[Task to complete]
Use the article on Harry S. Dent's market forecasts to answer these questions.
(a) What is the title of Dent's current bestseller?
(b) About how many guests were in the room at his presentation?
(c) At what figure did the Dow actually close in 2008?

[Given text]
Harry S. Dent has made quite a name for himself. The longtime investor is the author of the current bestseller The Great Depression Ahead, which predicts -- guess what? -- a new Great Depression right around the corner. Earlier this year, I had the opportunity to interview Dent and to attend one of his February presentations, which was sponsored by a local financial planner.

Dent is clearly a brilliant man, and he makes some very compelling arguments based on the demographics of aging baby boomers, like me. But he also illustrates an important point: Before you rely on the advice of any popular market forecaster, check up on their track record.

Dents in Dent's forecasts
In the book, Dent initially predicts the Dow will have a bounce up to somewhere between 12,000 and 13,200. This will occur between April and September of this year before the next great depression takes hold and the Dow falls to 3,800. In his presentation just a couple of weeks after our interview, Dent seemed to back off those numbers and recommended that the audience get out of stocks no later than July or August at the latest.

Now Dent is a great presenter, but my attention was often diverted to the 700 or so guests in the room. Their heads were nodding yes nearly the whole time, which seemed fascinating and a tad disturbing. I felt like I had stumbled into a religious revival rather than a financial seminar. My hunch is that the financial planner who sponsored Dent signed up new clients in droves.

It wasn't so much what Dent said that I disagreed with. It was more what he didn't say that I found fascinating:

  • During the up markets between 2004 and 2006, Dent said the Dow would rise as high as 40,000 by this year.
  • Later, he lowered that forecast and suggested the Dow would trade between 15,500 and 16,000 in 2008. It actually closed at 8,776.

[Recorded data]
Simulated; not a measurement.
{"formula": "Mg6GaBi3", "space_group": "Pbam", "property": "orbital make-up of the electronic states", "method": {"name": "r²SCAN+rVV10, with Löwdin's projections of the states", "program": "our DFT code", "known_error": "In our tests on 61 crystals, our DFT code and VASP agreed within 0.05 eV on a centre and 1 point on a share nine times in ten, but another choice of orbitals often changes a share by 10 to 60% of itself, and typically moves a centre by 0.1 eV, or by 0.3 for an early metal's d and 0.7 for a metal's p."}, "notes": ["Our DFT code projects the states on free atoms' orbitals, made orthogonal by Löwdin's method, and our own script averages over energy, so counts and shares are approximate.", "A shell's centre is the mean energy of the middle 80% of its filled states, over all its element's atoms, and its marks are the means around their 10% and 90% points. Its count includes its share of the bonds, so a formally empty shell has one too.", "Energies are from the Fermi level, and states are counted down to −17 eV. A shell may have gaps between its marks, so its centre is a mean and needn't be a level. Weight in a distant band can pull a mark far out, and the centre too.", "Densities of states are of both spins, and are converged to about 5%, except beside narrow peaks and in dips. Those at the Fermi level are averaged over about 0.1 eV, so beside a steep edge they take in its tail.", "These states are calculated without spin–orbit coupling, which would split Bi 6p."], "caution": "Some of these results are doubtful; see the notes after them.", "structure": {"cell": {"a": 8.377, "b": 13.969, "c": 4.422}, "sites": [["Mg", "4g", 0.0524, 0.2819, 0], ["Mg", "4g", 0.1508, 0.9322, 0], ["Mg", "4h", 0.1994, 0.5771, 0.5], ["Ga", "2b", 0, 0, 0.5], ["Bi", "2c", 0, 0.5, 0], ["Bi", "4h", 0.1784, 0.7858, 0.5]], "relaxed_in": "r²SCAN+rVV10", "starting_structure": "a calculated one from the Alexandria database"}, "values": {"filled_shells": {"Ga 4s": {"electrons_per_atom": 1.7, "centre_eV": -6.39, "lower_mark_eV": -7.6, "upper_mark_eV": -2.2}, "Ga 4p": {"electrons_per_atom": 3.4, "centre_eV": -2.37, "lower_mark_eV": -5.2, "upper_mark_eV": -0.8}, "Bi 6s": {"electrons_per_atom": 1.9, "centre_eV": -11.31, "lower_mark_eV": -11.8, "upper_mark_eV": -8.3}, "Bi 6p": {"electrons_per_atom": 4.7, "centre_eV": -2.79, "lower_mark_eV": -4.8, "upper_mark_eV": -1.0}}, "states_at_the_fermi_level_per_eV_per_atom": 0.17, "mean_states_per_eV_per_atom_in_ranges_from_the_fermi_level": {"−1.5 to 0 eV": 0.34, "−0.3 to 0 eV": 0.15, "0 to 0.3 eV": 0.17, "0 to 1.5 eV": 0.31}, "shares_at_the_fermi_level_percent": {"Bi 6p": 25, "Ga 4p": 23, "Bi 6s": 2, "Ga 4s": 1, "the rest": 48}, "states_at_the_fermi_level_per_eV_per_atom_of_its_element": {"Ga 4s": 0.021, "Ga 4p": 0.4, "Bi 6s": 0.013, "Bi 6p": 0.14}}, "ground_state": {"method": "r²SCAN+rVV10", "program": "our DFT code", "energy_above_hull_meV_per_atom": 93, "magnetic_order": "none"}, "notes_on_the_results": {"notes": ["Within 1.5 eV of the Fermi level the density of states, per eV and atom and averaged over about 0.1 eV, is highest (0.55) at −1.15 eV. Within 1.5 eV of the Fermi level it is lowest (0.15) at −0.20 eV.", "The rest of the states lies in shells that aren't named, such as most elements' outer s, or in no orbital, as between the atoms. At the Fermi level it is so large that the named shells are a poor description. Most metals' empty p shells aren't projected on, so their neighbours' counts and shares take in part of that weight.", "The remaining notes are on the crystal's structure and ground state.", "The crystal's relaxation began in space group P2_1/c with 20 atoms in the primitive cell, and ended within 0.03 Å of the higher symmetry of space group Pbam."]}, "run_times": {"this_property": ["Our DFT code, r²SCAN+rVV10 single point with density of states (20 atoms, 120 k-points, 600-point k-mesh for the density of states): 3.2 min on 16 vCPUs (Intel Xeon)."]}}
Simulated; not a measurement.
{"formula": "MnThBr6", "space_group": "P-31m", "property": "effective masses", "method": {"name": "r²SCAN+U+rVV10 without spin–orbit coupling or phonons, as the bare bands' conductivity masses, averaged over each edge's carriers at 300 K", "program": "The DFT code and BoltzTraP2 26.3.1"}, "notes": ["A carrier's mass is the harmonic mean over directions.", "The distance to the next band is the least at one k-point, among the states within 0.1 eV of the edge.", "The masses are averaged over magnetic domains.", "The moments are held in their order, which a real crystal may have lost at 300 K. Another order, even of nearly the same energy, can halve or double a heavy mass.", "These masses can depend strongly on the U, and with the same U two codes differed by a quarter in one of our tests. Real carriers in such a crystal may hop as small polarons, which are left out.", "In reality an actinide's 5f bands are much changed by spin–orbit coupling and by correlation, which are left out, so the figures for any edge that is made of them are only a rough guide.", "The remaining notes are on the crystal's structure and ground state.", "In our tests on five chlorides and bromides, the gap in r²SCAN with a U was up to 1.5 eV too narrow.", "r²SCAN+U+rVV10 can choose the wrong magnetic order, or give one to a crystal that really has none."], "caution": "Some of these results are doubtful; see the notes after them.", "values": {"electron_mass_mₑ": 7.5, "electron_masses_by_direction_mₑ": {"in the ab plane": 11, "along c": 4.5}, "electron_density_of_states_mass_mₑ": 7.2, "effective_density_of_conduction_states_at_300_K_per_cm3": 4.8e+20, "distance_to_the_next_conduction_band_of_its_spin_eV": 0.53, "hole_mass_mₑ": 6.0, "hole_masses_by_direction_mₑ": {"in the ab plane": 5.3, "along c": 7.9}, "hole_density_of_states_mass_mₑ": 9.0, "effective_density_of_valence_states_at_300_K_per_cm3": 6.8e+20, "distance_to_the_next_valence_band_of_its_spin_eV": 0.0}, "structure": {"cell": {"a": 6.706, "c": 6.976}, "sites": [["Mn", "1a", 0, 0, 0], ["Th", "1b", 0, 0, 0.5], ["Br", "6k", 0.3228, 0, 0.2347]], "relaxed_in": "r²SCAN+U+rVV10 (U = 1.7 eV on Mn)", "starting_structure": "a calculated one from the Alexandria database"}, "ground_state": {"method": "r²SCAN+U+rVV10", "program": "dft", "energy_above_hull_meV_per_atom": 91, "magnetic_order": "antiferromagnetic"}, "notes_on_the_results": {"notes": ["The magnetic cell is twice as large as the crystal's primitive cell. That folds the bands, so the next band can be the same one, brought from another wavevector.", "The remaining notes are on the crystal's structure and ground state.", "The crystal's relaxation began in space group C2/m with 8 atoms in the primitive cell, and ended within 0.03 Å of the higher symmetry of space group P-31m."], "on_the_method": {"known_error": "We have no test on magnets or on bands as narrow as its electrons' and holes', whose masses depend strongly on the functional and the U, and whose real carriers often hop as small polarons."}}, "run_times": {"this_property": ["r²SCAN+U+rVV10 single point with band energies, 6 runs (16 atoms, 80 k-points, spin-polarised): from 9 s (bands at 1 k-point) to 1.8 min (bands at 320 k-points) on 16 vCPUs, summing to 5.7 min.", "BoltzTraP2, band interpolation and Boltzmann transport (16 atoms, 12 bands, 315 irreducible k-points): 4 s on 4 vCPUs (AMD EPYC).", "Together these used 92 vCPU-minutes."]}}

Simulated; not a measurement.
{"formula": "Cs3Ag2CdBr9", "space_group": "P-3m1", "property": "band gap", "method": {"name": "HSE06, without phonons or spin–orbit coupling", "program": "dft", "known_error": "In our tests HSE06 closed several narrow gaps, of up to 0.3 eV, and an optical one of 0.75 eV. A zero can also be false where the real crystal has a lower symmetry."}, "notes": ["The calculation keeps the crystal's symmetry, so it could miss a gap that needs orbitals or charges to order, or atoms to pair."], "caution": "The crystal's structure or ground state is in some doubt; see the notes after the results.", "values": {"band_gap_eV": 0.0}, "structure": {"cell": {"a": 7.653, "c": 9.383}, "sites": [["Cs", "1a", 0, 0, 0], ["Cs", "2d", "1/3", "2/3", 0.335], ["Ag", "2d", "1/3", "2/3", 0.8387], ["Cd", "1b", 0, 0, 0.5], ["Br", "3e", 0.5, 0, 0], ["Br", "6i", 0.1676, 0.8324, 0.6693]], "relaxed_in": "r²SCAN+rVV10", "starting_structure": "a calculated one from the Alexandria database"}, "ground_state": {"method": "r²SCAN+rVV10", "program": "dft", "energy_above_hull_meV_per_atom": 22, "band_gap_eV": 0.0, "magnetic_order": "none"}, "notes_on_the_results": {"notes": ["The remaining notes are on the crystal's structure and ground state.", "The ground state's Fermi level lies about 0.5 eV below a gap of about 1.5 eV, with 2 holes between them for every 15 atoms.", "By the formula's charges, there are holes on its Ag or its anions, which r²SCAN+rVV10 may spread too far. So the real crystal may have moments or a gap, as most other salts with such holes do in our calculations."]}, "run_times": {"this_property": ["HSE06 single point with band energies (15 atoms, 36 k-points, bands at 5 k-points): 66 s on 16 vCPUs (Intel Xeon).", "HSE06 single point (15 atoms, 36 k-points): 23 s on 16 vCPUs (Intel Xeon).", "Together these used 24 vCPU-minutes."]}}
--
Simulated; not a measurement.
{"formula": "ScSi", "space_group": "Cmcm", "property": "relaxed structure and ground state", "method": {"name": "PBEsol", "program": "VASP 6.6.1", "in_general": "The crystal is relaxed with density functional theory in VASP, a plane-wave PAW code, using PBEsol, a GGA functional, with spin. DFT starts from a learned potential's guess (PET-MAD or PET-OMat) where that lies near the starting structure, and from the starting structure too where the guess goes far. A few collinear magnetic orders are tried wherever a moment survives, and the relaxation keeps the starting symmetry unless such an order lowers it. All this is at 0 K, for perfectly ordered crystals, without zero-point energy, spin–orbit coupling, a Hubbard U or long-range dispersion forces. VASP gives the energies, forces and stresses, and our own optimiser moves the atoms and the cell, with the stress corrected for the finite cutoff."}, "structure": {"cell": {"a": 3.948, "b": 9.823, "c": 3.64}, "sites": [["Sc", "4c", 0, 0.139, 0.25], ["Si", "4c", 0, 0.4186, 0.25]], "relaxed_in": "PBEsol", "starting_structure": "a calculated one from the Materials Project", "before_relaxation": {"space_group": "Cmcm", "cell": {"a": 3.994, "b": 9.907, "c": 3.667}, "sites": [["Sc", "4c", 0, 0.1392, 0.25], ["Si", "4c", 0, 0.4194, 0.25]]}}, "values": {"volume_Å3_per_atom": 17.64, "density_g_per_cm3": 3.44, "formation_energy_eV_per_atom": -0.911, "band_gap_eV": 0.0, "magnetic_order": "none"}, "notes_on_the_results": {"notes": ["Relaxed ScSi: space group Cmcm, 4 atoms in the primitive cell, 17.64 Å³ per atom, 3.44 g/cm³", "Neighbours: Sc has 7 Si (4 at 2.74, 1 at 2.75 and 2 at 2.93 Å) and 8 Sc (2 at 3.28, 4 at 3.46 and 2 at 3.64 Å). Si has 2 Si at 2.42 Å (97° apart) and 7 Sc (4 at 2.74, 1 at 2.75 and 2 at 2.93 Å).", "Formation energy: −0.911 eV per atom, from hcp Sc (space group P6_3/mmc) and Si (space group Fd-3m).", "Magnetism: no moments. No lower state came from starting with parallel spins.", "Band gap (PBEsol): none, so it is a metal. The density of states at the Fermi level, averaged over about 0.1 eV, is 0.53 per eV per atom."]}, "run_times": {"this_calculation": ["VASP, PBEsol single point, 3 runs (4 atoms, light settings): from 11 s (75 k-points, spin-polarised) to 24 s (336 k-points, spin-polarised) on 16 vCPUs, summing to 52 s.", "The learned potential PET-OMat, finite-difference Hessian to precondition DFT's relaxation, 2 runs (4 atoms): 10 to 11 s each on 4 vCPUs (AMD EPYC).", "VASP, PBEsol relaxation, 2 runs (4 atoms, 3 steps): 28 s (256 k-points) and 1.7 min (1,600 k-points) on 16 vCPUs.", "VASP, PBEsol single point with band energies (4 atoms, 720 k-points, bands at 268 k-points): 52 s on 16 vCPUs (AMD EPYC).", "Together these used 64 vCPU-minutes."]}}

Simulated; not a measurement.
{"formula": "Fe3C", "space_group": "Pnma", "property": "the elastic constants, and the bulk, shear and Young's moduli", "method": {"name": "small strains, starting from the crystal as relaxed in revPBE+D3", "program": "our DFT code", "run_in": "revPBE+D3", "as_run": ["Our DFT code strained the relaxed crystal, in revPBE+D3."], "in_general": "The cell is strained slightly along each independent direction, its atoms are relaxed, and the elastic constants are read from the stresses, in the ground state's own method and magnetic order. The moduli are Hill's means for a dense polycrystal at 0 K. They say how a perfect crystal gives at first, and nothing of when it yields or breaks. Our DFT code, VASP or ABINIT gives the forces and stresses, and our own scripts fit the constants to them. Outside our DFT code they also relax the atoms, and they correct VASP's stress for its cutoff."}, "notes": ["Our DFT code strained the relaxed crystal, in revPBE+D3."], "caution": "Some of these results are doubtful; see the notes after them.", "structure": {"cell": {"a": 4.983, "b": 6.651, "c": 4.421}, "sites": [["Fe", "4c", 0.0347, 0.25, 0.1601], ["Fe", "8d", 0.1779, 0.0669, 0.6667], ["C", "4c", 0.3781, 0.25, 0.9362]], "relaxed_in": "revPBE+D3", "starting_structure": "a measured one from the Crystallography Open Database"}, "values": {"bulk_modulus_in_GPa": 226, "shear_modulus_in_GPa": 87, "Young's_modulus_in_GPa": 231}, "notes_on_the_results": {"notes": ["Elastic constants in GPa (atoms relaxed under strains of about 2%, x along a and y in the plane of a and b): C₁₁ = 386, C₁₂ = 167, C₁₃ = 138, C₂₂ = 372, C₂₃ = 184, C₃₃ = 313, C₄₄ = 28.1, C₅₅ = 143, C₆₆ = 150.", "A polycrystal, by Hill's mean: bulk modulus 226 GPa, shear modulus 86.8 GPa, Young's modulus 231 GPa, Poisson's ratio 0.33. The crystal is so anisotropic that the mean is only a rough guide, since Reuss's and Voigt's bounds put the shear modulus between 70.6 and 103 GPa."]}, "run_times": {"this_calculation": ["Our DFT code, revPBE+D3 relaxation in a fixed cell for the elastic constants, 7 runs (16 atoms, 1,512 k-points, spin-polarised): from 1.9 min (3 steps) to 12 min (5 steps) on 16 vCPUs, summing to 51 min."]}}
---
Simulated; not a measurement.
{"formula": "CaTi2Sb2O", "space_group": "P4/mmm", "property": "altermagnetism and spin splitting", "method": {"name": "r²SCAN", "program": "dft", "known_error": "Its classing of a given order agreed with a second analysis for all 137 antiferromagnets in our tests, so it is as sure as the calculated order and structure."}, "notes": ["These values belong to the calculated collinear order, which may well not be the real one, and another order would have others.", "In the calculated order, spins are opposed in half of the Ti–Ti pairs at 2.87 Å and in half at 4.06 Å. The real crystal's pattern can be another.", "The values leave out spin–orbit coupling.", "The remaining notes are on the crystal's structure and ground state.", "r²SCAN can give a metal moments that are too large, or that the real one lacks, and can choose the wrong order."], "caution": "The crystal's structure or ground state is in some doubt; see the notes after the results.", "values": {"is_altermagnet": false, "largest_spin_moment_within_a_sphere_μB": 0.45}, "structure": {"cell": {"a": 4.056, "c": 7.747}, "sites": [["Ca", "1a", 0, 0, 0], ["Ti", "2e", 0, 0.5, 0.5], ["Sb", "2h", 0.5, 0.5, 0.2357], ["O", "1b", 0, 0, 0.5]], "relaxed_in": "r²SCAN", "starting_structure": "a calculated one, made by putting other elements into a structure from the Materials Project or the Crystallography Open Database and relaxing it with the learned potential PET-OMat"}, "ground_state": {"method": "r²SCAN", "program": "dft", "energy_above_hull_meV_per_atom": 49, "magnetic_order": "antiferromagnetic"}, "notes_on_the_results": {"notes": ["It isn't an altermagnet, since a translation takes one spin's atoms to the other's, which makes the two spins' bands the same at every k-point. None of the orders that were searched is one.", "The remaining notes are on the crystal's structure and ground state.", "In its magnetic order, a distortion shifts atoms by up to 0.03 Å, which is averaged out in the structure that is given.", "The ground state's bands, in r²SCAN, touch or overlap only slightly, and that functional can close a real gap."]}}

[Response]
(a) The Great Depression Ahead
(b) About 700
(c) 8,776